Bit of repetition on Eagle petitions

EAGLE, Colorado – Tucked in among the volumes of public comment included in the official public record for Eagle River Station are a couple of letters from community business owners.

One is a document opposing the development. One is a document supporting it. And there are a few cases of business owners’ names appearing on both letters.

But according to the dual signatories, the reasons why their names appear on both documents reflect timing and subtleties surrounding the Eagle River Station debate.

Eagle River Station is a retail/residential project proposed by Trinity/RED Development on an 88-acre tract at eastern end of Eagle, south of Interstate 70. The proposal includes 552,000 square feet of commercial space including a 132,000 square foot anchor Target store and a ‘Lifestyle Center’ shopping area. The development proposal also includes a 150-room hotel and 581 residential units along with a new Interstate 70 interchange.

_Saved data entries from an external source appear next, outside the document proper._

# ML estimates for possibly hypothetical materials (not simulated directly)

We ran ML-r²SCAN with HSE06 band edges on O_i in ZnCo3Sn4O12 in Ibam, #72 (remark: further charges may be stable) and found that its transition level above valence band (+1/0) is 0.79 eV.

We ran ML-DD-RSH-CAM on La on Ba's site in Ba2CaBi2 in Cmc21 (remark: further charges may be stable) and found that its transition level above valence band (+1/0) is 1.53 eV.

We ran ML-hybrid DFT (HSE06) on As_i in NiBe16Si16As32 in P2, #3 (remark: further charges may be stable) and found that its transition level above valence band (+1/0) is 0.42 eV.

When Cl on Se's site in Ca5SeS4 in C2/m is calculated with ML-hybrid DFT (HSE06) (remark: further charges may be stable), the transition level above valence band (+1/0) is 3.22 eV.

We ran ML-hybrid DFT (HSE06) on F_Se in BiSe2 in C2/m, #12 (remark: further charges may be stable) and found that its transition level above valence band (+1/0) is 1.05 eV.

We ran ML-hybrid DFT (HSE06) on Cl_O in Cu2WO4 in P-1, #2 (remark: further charges may be stable) and found that its transition level above valence band (+1/0) is 1.06 eV.

We ran ML-hybrid DFT (HSE06) on H_i in Mg6TiO8 in Fm-3m, #225 (remark: further charges may be stable) and found that its transition level above valence band (+1/0) is 4.36 eV.

We ran ML-r²SCAN+rVV10 with HSE06 band edges on N_Ge in Ge2Se3S in Cm, #8 (remark: further charges may be stable) and found that its transition level above valence band (+1/0) is 0.69 eV.

When interstitial H in C10H14N2O4S in Ibam is calculated with ML-hybrid DFT (HSE06) (remark: further charges may be stable), the transition level above valence band (+1/0) is 2.19 eV.

We ran ML-DD-RSH-CAM on substitutional vanadium on the Cu site in Cu2Ga2Te3S in C2, #5 (remark: further charges may be stable) and found that its transition level above valence band (+1/0) is 1.58 eV.

When a vanadium antisite on the Sr site in SrV4O10 in Cm, #8 is calculated with ML-hybrid DFT (HSE06) (remark: further charges may be stable), the transition level above valence band (+1/0) is 1.31 eV.

We ran ML-hybrid DFT (HSE06) on substitutional vanadium on the Zn site in BaZn2O3 in Immm, #71 (remark: further charges may be stable) and found that its transition level above valence band (+1/0) is 2.81 eV.

We ran ML-r²SCAN with HSE06 band edges on S_N in Sr4AsNTe in Cmcm, #63 (remark: further charges may be stable) and found that its transition level above valence band (+1/0) is 1.55 eV.

When Ni_Mg in MgTi2O5 in Cmcm, #63 is calculated with ML-r²SCAN with HSE06 band edges (remark: further charges may be stable), the transition level above valence band (+1/0) is 1.70 eV.

We ran ML-r²SCAN with HSE06 band edges on Ta_Li in RbLi4TaO5 in P-1, #2 (remark: further charges may be stable) and found that its transition level above valence band (+1/0) is 4.50 eV.

When Ag vacancy in AgZnBSe3 in Cm is calculated with ML-DD-RSH-CAM (remark: further charges may be stable), the transition level above valence band (+1/0) is 0.01 eV.

We ran ML-hybrid DFT (HSE06) on Li_i in Cs5PuScSbO10 in I4_1/a, #88 (remark: further charges may be stable) and found that its transition level above valence band (+1/0) is 2.49 eV.

When N_O in LaVO4 in I4_1/amd, #141 is calculated with ML-r²SCAN with HSE06 band edges (remark: further charges may be stable), the transition level above valence band (+1/0) is 1.40 eV.

When Ca_i in CaY2S4 in Pnma, #62 is calculated with ML-r²SCAN with HSE06 band edges (remark: further charges may be stable), the transition level above valence band (+1/0) is 2.51 eV.

We ran ML-r²SCAN+rVV10 with HSE06 band edges on Sb on Ga's site in GaAl4Sb5 in Imm2 (remark: further charges may be stable) and found that its transition level above valence band (+1/0) is 0.83 eV.

When Cl_O in Sc2(SeO3)2(SeO4) in P2_1/c, #14 is calculated with ML-hybrid DFT (HSE06) (remark: further charges may be stable), the transition level above valence band (+1/0) is 2.71 eV.

When Al_Mg in BaMgBiF in P4/nmm, #129 is calculated with ML-r²SCAN+rVV10 with HSE06 band edges (remark: further charges may be stable), the transition level above valence band (+1/0) is 1.44 eV.

When Se_Hg in CaHgSe2 in Pmc2_1, #26 is calculated with ML-hybrid DFT (HSE06) (remark: further charges may be stable), the transition level above valence band (+1/0) is 0.58 eV.

We ran ML-r²SCAN+rVV10 with HSE06 band edges on Br_Te in AgMg2InTe4 in I-42m, #121 (remark: further charges may be stable) and found that its transition level above valence band (+1/0) is 1.67 eV.

We ran ML-hybrid DFT (HSE06) on Li_i in In7AlAs8 in F-43m, #216 (remark: further charges may be stable) and found that its transition level above valence band (+1/0) is 0.70 eV.

We ran ML-hybrid DFT (HSE06) on Mg on Cu's site in Tb3CuSiSe7 in P63 (remark: further charges may be stable; 4f levels left out) and found that its transition level above valence band (+1/0) is 2.34 eV.

We ran ML-DD-RSH-CAM on Vac_S in Sn3GeS4 in R3, #146 (remark: further charges may be stable) and found that its transition level above valence band (+1/0) is 0.64 eV.

We ran ML-hybrid DFT (HSE06) on Mg_Ga in InGaO3 in P6_3/mmc, #194 (remark: further charges may be stable) and found that its transition level above valence band (+1/0) is 0.41 eV.

When Al_C in Mg2B24C in P-4n2, #118 is calculated with ML-hybrid DFT (HSE06) (remark: further charges may be stable), the transition level above valence band (+1/0) is 0.91 eV.

We ran ML-hybrid DFT (HSE06) on Al_S in CsSrInS3 in Cmcm, #63 (remark: further charges may be stable) and found that its transition level above valence band (+1/0) is 1.97 eV.

When C on As's site in Mg3As2 in P-3m1 is calculated with ML-hybrid DFT (HSE06) (remark: further charges may be stable), the transition level above valence band (+1/0) is 0.01 eV.

When F_O in SrMoO4 in P2_1/c, #14 is calculated with ML-hybrid DFT (HSE06) (remark: further charges may be stable), the transition level above valence band (+1/0) is 4.25 eV.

On Nov. 4, the Eagle Town Board approved the proposal, conditioned upon it passing a citizen referendum. Eagle residents will go to the polls on Jan. 5 to decide the final fate of Eagle River Station.

The Citizens for the Future of Eagle is the grassroots group opposing Eagle River Station. As part of the town of Eagle’s public report concerning the development, the group submitted a petition from dozens of business owners that states the signatories “feel a large scale, massive lifestyle center on the outskirts of town, along with their own private interchange would be hugely detrimental to existing business who have invested in this town.”

The petition also outlined concerns that the proposed development does not fit with the community’s character or the Eagle Area Community Plan. It argues that the town and the business community can work together to find alternative ways to generate revenues without “sacrificing our small town values.”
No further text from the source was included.